2004 Denver Annual Meeting (November 7–10, 2004)

Paper No. 7
Presentation Time: 1:30 PM-5:30 PM


HALEY, J. Christopher, NOE, Garry E. and SCHAUS, Maynard, Dept. of Earth and Environmental Sciences, Virginia Wesleyan College, 1584 Wesleyan Drive, Norfolk, VA 23502, jchaley@vwc.edu

In our effort to develop a coherent geoscience program based on the four spheres of Earth Systems Science, we have found that introducing GIS as a critical laboratory component of most courses can help bridge the traditional disciplines and lend a sense of unity to the curriculum. Repeated exposure to GIS in a wide variety of classes from each of the four spheres makes important similarities in the accumulation, organization and analysis of spatial data in all disciplines evident. The common platform of a GIS also allows students to seek relationships between data from the various disciplines further strengthening the perception of Earth as an integrated system.

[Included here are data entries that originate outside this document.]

Estimates from a network trained on simulations for real and hypothetical materials.

At the ML-r2SCAN+rVV10 level, RuAl2(111) with a TiW(100) [bcc (100)] overlayer (remark: this method failed a lab check) shows a work of separation of 3.8 J/m².

At the ML-r2SCAN+rVV10 with HSE06 band edges level, Pm-3m RuAl(110) on P63/m Si3N4(10-10) (remark: this method failed a lab check) shows an electron barrier of 3.7 eV.

At the ML-r2SCAN+rVV10 level, Ag13Ge40Se8Te39 glass (remark: a learned potential made the glass) shows a formation energy of 0.0 eV/atom.

At the ML-r2SCAN with HSE06's shift level, Hf0.48Zr0.31Al0.21OxNy glass (N/(N+O) = 0.5) (remark: a learned potential made the glass; this method failed a lab check) shows a predicted Tauc gap of 3.2 eV.

At the ML-r2SCAN level, the K2GeSe3(010) surface (P21/c) shows a surface energy of 0.2 J/m².

At the ML-r2SCAN level, Cs2Mo5O16 (C2/c) shows a formation energy of -2.2 eV per atom.

At the ML-r2SCAN+rVV10 level, C13H8FTcO3 (P21) shows a hole mass of 17 m_e.

At the ML-r2SCAN+rVV10 level, the Ti6CN3(01-15) surface (R3) shows a surface energy of 2.8 J/m².

According to ML-r2SCAN, Mg2B4Se13 (P42/mbc) has an electron effective mass of 1.0 electron masses.

According to ML-r2SCAN+rVV10 with HSE06 band edges, a VN(100)/CsPbF3(100) stack (remark: this method failed a lab check) has an electron barrier of 0.6 eV.

According to ML-r2SCAN+rVV10, KAgThSe3 (Cmcm) has a predicted band gap of 2.3 eV.

According to ML-r2SCAN+rVV10, Si0.55C0.4B0.05 glass (2.629 g/cc) (remark: a learned potential made the glass) has a Young's modulus of 223 GPa.

According to ML-r2SCAN+rVV10, quasi-harmonic to first order, Ag2CdGeSe4 (I-4) has a mean linear thermal expansion at 300 K by r2SCAN of 5 10⁻⁶/K.

According to ML-r2SCAN, the Li2Cd3Ga2S2Cl6(010) surface (C2/c) has a surface energy of 0.2 J/m².

At the ML-r2SCAN level, Ti3Lu/HfSiO4 (remark: a learned potential made the glass; this method failed a lab check) shows an effective work function of 3.8 eV.

According to ML-r2SCAN, Al0.53Y0.32Si0.15O1.575 glass (remark: a learned potential made the glass) has a static dielectric constant of 11.

According to ML-r2SCAN, HfZr2 (P-62m) has a phonon-limited resistivity at 300 K of 37 μΩ cm.

According to ML-r2SCAN, non-crystalline B19Fe69Ta7W5 (remark: a learned potential made the glass) has a density of 9.3 g/cm³.

According to ML-r2SCAN, quasi-harmonic to first order, Hf5Se3N2 (R-3m) has a mean linear thermal expansion at 300 K by r2SCAN of 9 10⁻⁶/K.

According to ML-RPBE, the ScCrS2(0001) surface (P-6m2) has an adsorption energy of COOH by RPBE of -1.3 eV.

According to ML-HSE06 + SOC, an InAs0.875Sb0.125/In0.25Al0.375Ga0.375Sb heterostructure, pseudomorphic on GaSb(110) (remark: this method failed a lab check) has an electron barrier from the first layer into the second of 1.2 eV.

According to ML-r2SCAN+rVV10, the Ta(111)/monolayer WSSe (S side down) contact has a unrelaxed work of separation of 2.2 J/m².

At the ML-r2SCAN+rVV10 level, Im-3m Li(110) on R-3c In5Cl9(11-20) (remark: this method failed a lab check) shows a work of separation of 1.5 J/m².

According to ML-r2SCAN, K2ZrGe3O9 (P63/m) has an electron effective mass of 0.5 electron masses.

At the ML-r2SCAN level, Si2Ag4B11S5 (P-1) shows a static dielectric constant of 9.

According to ML-r2SCAN+rVV10, bilayer SnI2 (remark: this method failed a lab check) has a work of separation of 0.19 J/m².

At the ML-r2SCAN level, Zr0.61Sc0.23Ta0.16O1.965 glass (remark: a learned potential made the glass) shows a static dielectric constant of 23.

At the ML-r2SCAN level, the (102) surface of Zn2SiTe4 (I-42m) shows a surface energy of 0.3 J/m².

At the ML-r2SCAN level, Mg2CaMoO6 (P21/c) (remark: without LO-TO splitting) shows a highest zone-center phonon of 810 cm⁻¹.

According to ML-r2SCAN, Ti2AsTe (P63/mmc) has a phonon-limited resistivity at 300 K of 45 μΩ cm.

At the ML-HSE06 + SOC level, In0.125Al0.0625Ga0.8125As/Al0.75Ga0.25As0.1875Sb0.8125 on InP(001) (remark: this method failed a lab check) shows an electron barrier from the first layer into the second of 0.7 eV.

According to ML-r2SCAN, In12O23 (Cm) has a predicted band gap of 1.4 eV.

At the ML-DD-RSH-CAM level, a Cl-on-F substitution (Cl_{F}) in PdF4 (Fdd2, #43) (remark: further charges may be stable) shows a transition level ε(0/−) measured from the VBM of 4.5 eV. At the ML-r2SCAN on a learned potential's paths level, Mn migration by the vacancy mechanism in Mn5SiPd2 (I4/mcm) (path: the easiest) shows a migration barrier Em of 0.8 eV. According to ML-r2SCAN meta-GGA, the LaIr2/gallium nitride (0001) interface has an interface energy per unit area of 1.3 J m-2. At the ML model of a dielectric-dependent hybrid with spin–orbit coupling level, a Ba0.5Pb0.5HfO3/barium stannate heterostructure, (001) orientation, at the in-plane lattice constant of SmAlO3 (remark: this method failed a lab check) shows a conduction band offset Ec(second layer) − Ec(first layer) of -1.2 eV. According to ML-r2SCAN+rVV10, erbium(10-10) [P63/mmc] deposited on BaAgSb(0001) [P63/mmc] (remark: this method failed a lab check) has an interfacial work of separation of 0.7 J m-2. At the ML-r2SCAN meta-GGA level, Ag3SrSb2 (P-3m1, #164) shows a plasma frequency of 3.2 eV. At the ML-r2SCAN meta-GGA level, AuNa9Ra21O16(100) (Pmmm, #47) shows an E_surf of 0.2 J m-2. At the ML-r2SCAN meta-GGA level, the vanadium diantimonide/aluminum arsenide (001) interface shows an interface energy per unit area of 0.9 J m-2. According to ML-r2SCAN, quasi-harmonic to first order, AgTi4La5Te11 (C2/m, #12) has an average linear CTE at 300 K (r2SCAN) of 15 ppm/°C. According to ML-r2SCAN meta-GGA, the crystalline MoZrN2/amorphous hafnium oxide interface, with 2 O/nm² at the interface (remark: a learned potential made the glass) has a work of separation W_sep without relaxation of 4.2 J m-2. At the ML-r2SCAN meta-GGA level, Sc5NbRe2C13 (P-6m2) shows an estimated bandgap energy of 0.0 eV. At the ML-r2SCAN+D3 level, amorphous Sb16As24S26Se34 (remark: a learned potential made the glass) shows an estimated band gap (tail states excluded) of 1.7 eV. According to ML-r2SCAN meta-GGA, Ti2RhPtAg2 (P-6m2) has a bulk elastic modulus of 157 GPa. According to ML-r2SCAN+rVV10 with HSE06 band edges, barium metasilicate (001) [P212121] on germanium monosulfide (001) [Pnma] has a valence band offset Ev(film) − Ev(substrate) of -2.6 eV. According to ML-HSE06 hybrid DFT, Sn5Se6 (R-3m, #166) has a formation energy from the elements of -0.4 eV/atom. According to ML-r2SCAN+rVV10, AlPS4(20-1) (C2/m, #12) (from the bulk band edges) has a VBM depth below vacuum of 6.5 eV. According to ML-r2SCAN meta-GGA, AgLiSiS3 (Cc, #9) has a r2SCAN high-frequency relative permittivity of 5.1. At the ML-r2SCAN meta-GGA level, amorphous Co46Si32Mo22 (remark: a learned potential made the glass) shows a formation energy of -0.1 eV/atom. At the ML-r2SCAN+rVV10 with HSE06 band edges level, a missing As atom (V_{As}) in SnAs (C2/m, #12) (remark: further charges may be stable) shows a transition level ε(0/−) measured from the VBM of 0.2 eV. According to ML-r2SCAN meta-GGA, Mg5Ti5Be4Au6 (Cmce) has a plasma frequency of 2.1 eV. According to ML-r2SCAN meta-GGA, Ba2Eu2SbAsF2 (P4mm) has a formation energy from the elements of -2.5 eV/atom. At the ML-PBEsol with spin–orbit coupling level, GaZr5P3 (P63/mcm, #193) shows a ρ(300 K) of 52 μΩ cm. At the ML-r2SCAN meta-GGA level, TiZrLa2O7 (Pcca, #54) (remark: without LO-TO splitting) shows a top zone-centre optical mode of 818 cm-1. According to ML-r2SCAN+rVV10, Ni(001) on Ta2C(01−11) (anti-CdI2 structure) (remark: this method failed a lab check) has an interfacial work of separation of 4.5 J m-2. According to ML-PBE0, AlErNa2O4 (I-4, #82) (remark: without LO-TO splitting) has a top zone-centre optical mode of 788 cm-1. At the ML-r2SCAN meta-GGA level, HfMnNi4 (F-43m) shows an estimated bandgap energy of 0.0 eV. At the ML-r2SCAN meta-GGA level, Sc6MnGa3FeNi8 (R3m) shows a formation energy from the elements of -0.5 eV/atom. According to ML-r2SCAN+rVV10, Co3Fe13(100) (P4/mmm, #123) has an E_surf of 3.0 J m-2. According to ML-r2SCAN meta-GGA, In3AsP2 (Cc, #9) has an estimated bandgap energy of 0.7 eV. According to ML-DD-RSH-CAM, a F-on-S substitution (F_{S}) in MgS (Fm-3m, #225) (remark: further charges may be stable) has a transition level ε(+/0) measured from the VBM of 4.1 eV. At the ML-r2SCAN and r2SCAN+rVV10 level, ZnCs2Se2 (Ibam, #72) shows a high-frequency relative permittivity of 4.1. At the ML-r2SCAN meta-GGA level, NbGe2 on Ge(001) shows an interface energy per unit area of 1.3 J m-2.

Properties predicted by machine learning for known or invented materials.

With ML-r2SCAN+rVV10, we obtain for Ba5 S3 [P6$_{3}$/mcm, hexagonal] (remark: without LO-TO splitting) a highest optical phonon frequency at Γ of 197 cm^-1.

From a practical standpoint, this initiative allows majors to gain substantial experience using GIS in ways relevant to their interest without taking numerous specialized courses. With the growing importance of GIS in government and industry this can provide an advantage to those seeking employment after college. Not only are we integrating GIS into our majors’ courses, we place equal emphasis on using GIS in introductory labs. At the introductory level, a GIS can be used to address a number of goals for these courses: 1) GIS provides a platform for teaching with actual data. Numerous datasets exist for earthquakes, tides, rainfall, temperature, stream flow, etc. which can be accessed for laboratory exercises. 2) GIS provides a mechanism for teaching with models, both mathematical and visual. Three-D visualization models created in GIS have proven particularly helpful in understanding geologic structures. 3) GIS allows the tackling of real problems of considerable complexity using the same software as professionals employ. Examples of such case-based exercises include selection of a dam site and calculating the volume of the reservoir and length of time it will take to fill up, and the delineation of 100-year flood planes using stream data.